[Intel-gfx] [PATCH v5 17/18] drm/i915: Watchdog timeout: DRM kernel interface to set the timeout

Tue Mar 28 08:31:16 UTC 2017

On Mon, Mar 27, 2017 at 06:03:37PM -0700, Michel Thierry wrote:
> On 25/03/17 02:38, Chris Wilson wrote:
> >On Fri, Mar 24, 2017 at 06:30:09PM -0700, Michel Thierry wrote:
> >>diff --git a/drivers/gpu/drm/i915/i915_drv.h b/drivers/gpu/drm/i915/i915_drv.h
> >>index b43c37a911bb..1741584d858f 100644
> >>--- a/drivers/gpu/drm/i915/i915_drv.h
> >>+++ b/drivers/gpu/drm/i915/i915_drv.h
> >>@@ -1039,6 +1039,7 @@ struct i915_gpu_state {
> >> 			int ban_score;
> >> 			int active;
> >> 			int guilty;
> >>+			int watchdog_threshold;
> >
> >Shouldn't this be added in the patch adding it to the context for real?
> >
> 
> I wanted to wait until I could print it in the error_state using
> watchdog_to_us (which is added until this patch).
> I can also move all the i915_gpu_error.c changes to a new patch.

Probably the best compromise.

> >>+/* Return the timer count threshold in microseconds. */
> >>+int i915_gem_context_get_watchdog(struct i915_gem_context *ctx,
> >>+				  struct drm_i915_gem_context_param *args)
> >>+{
> >>+	struct drm_i915_private *dev_priv = ctx->i915;
> >>+	struct intel_engine_cs *engine;
> >>+	enum intel_engine_id id;
> >>+	u32 threshold_in_us[I915_NUM_ENGINES];
> >
> >Reading is a 2 step process. First CONTEXT_GET_PARAM passes in size==0
> >and gets told by the kernel what size array to allocate. Second pass
> >supplies a buffer with that size. (Or userspace can preallocate a large
> >enough buffer, declare it's full size and let the kernel fill as much as
> >it wants.)
> >
> >if (args->size == 0)
> >	goto out;
> >
> >if (args->size < sizeof(threshold_in_us))
> >	return -EFAULT;
> EFAULT or EINVAL?

EFAULT. The user buffer is not an absolute fixed requirement, so too
small a buffer is an overrun -> fault.

> >>+
> >>+	if (!dev_priv->engine[VCS]->emit_start_watchdog)
> >>+		return -ENODEV;
> >>+
> >>+	for_each_engine(engine, dev_priv, id) {
> >>+		struct intel_context *ce = &ctx->engine[id];
> >>+
> >>+		threshold_in_us[id] = watchdog_to_us(ce->watchdog_threshold);
> >>+	}
> >>+
> >>+	mutex_unlock(&dev_priv->drm.struct_mutex);
> >
> >Grr. We should look at why we have this lock here in the first place.
> >IIRC, it was there to make TRTT easier, but we can always move the
> >burden of work again.
> >
> 
> It helps TRTT (that code also takes an extra reference of the
> ctx)... but it all started in i915_gem_context_lookup (499f2697da1d)

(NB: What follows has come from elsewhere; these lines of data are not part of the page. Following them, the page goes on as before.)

Simulation summary

formula	symmetry	method	result
K4Er3ScO8	R-3m	DFT (r2SCAN)	m_n* parallel to the (001) plane 0.81 m_0; effective electron mass in the c direction 0.84 m_0
ThP2N4	C2	DFT (r2SCAN)	effective electron mass along a* 1.1 m_0; electron mass parallel to the b-axis 2.5 m_0; effective electron mass in the c direction 4.6 m_0
monoclinic CsNaN2O6	#15	DFT (r2SCAN)	electron effective mass at 3° from [101] 3.8 m_0; electron mass parallel to the b-axis 4.5 m_0; electron effective mass at 11° from [10−1] 13 m_0
K4ZnP2	R-3m	r²SCAN+rVV10	m_n* parallel to the (001) plane 0.32 m_0; effective electron mass in the c direction 0.27 m_0
tetragonal Rb2CsAsS4	#121	r²SCAN+rVV10	m_n* parallel to the (001) plane 1.0 m_0; effective electron mass in the c direction 0.94 m_0
rhombohedral CsFeC2O6	#148	r²SCAN+U	m_n* parallel to the (001) plane 5.0 m_0
triclinic C10H10N2NaO4ReS2	#2	r²SCAN+rVV10	electron effective mass at 2° from the c axis 3.7 m_0; electron effective mass m* along a direction tilted 5° from the reciprocal axis b* 30 m_0
tetragonal Li7AsN4	#137	DFT (r2SCAN)	m_n* parallel to the (001) plane 0.36 m_0; effective electron mass in the c direction 1.2 m_0
monoclinic C12H8AgN2O4	#14	r²SCAN+rVV10	effective electron mass in the c direction 15 m_0; electron mass parallel to the b-axis 42 m_0
monoclinic UEr2Ca3N6	#12	DFT (r2SCAN)	effective electron mass along c* 3.3 m_0; electron mass parallel to the b-axis 3.7 m_0; a-axis electron effective mass 7.4 m_0
orthorhombic Li7N4H5	#33	DFT (r2SCAN)	electron mass parallel to the b-axis 0.54 m_0; a-axis electron effective mass 0.55 m_0; effective electron mass in the c direction 0.58 m_0
rhombohedral Cd2BiAcO6	#146	DFT (r2SCAN)	m_n* parallel to the (001) plane 0.29 m_0; effective electron mass in the c direction 0.34 m_0
triclinic C12H22N4O10	#2	r²SCAN+rVV10	effective electron mass along a direction 2° from [010] 3.8 m_0; effective mass of electrons at an angle of 23° to the normal of the (100) plane 26 m_0
orthorhombic Ca(N3)2 (calcium azide)	#70	DFT (r2SCAN)	a-axis electron effective mass 0.61 m_0; electron mass parallel to the b-axis 0.77 m_0; effective electron mass in the c direction 2.5 m_0
triclinic SrInBF6	#1	r²SCAN+rVV10	m_e* at 2° from a 0.49 m_0; electron effective mass at 21° from [01−1] 2.1 m_0; electron effective mass at 11° from [1−1−1] 3.2 m_0
monoclinic YErNa2Se4	#10	r²SCAN+rVV10	electron effective mass m_e* at 5° from the (001) normal 0.71 m_0; effective mass of electrons in the plane perpendicular to that direction 0.47 m_0
orthorhombic AuKH2	#62	DFT (r2SCAN)	electron mass parallel to the b-axis 0.29 m_0; a-axis electron effective mass 0.62 m_0; effective electron mass in the c direction 2.3 m_0
monoclinic Co2AgKCl6	#15	r²SCAN+U+rVV10	electron effective mass m_e* at 2° from the (001) normal 22 m_0; electron mass parallel to the b-axis 38 m_0; m_e* at 2° from a 40 m_0
tetragonal Zn2TlK2F7	#139	DFT (r2SCAN)	m_n* parallel to the (001) plane 0.63 m_0; effective electron mass in the c direction 0.66 m_0
Hf3Sn2S8	C2/m	DFT (r2SCAN)	electron mass parallel to the b-axis 0.35 m_0; m_e* at 5° from a 0.51 m_0; electron effective mass m_e* at 5° from the (001) normal 2.6 m_0
monoclinic ZnCdTe2	#8	r²SCAN+rVV10	effective mass of electrons at an angle of 12° to the normal of the (100) plane 0.10 m_0; electron mass parallel to the b-axis 0.12 m_0; electron effective mass at 12° from the c axis 0.13 m_0
hexagonal Ba7H12Br2	#174	DFT (r2SCAN)	m_n* parallel to the (001) plane 6.1 m_0; effective electron mass in the c direction 0.70 m_0
rhombohedral Rh2CaTeO6	#146	DFT (r2SCAN)	m_n* parallel to the (001) plane 1.5 m_0; effective electron mass in the c direction 1.4 m_0
orthorhombic Zr2ON2	#62	DFT (r2SCAN)	a-axis electron effective mass 0.59 m_0; effective electron mass in the c direction 0.62 m_0; electron mass parallel to the b-axis 1.3 m_0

It is just laziness that we kept it around the switch, and part of the
reason for that laziness to remain was trtt. Note, we don't need the
mutex around the context lookup (or unref) with a bit of jiggery-pokery.

> >>+	mutex_unlock(&dev_priv->drm.struct_mutex);
> >>+	if (copy_from_user(&threshold_in_us,
> >>+			   u64_to_user_ptr(args->value),
> >>+			   sizeof(threshold_in_us))) {
> >>+		mutex_lock(&dev_priv->drm.struct_mutex);
> >>+		return -EFAULT;
> >>+	}
> >>+	mutex_lock(&dev_priv->drm.struct_mutex);
> >>+
> >>+	/* not supported in blitter engine */
> >>+	if (threshold_in_us[BCS] != 0)
> >>+		return -EINVAL;
> >>+
> >>+	for_each_engine(engine, dev_priv, id) {
> >>+		struct intel_context *ce = &ctx->engine[id];
> >>+
> >>+		ce->watchdog_threshold =
> >>+			watchdog_to_clock_counts((u64)threshold_in_us[id]);
> >
> >Cast is superfluous.
> >
> 
> without it, the operation in watchdog_to_clock_counts was always
> casted to u32.

static inline u32 watchdog_to_clock_counts(u64 value_in_us) ? 

> >>+static inline u32 watchdog_to_clock_counts(u64 value_in_us)
> >>+{
> >>+	u64 threshold = (value_in_us) * (TIMESTAMP_CNTS_PER_USEC);
> >>+
> >>+	if (GEM_WARN_ON(overflows_type(threshold, u32)))
> >
> >Nice idea, and yes we should do the range check. But this is a userspace
> >interface, so always do it and don't warn, just -EINVAL.
> 
> What if it fails/overflows after some engines' thresholds have been
> set, should it set them back to 0's or leave them enable?

Yes. Validate userspace first, then apply, so the set of changes is
atomic and the ret is either success or EINVAL.
-Chris

-- 
Chris Wilson, Intel Open Source Technology Centre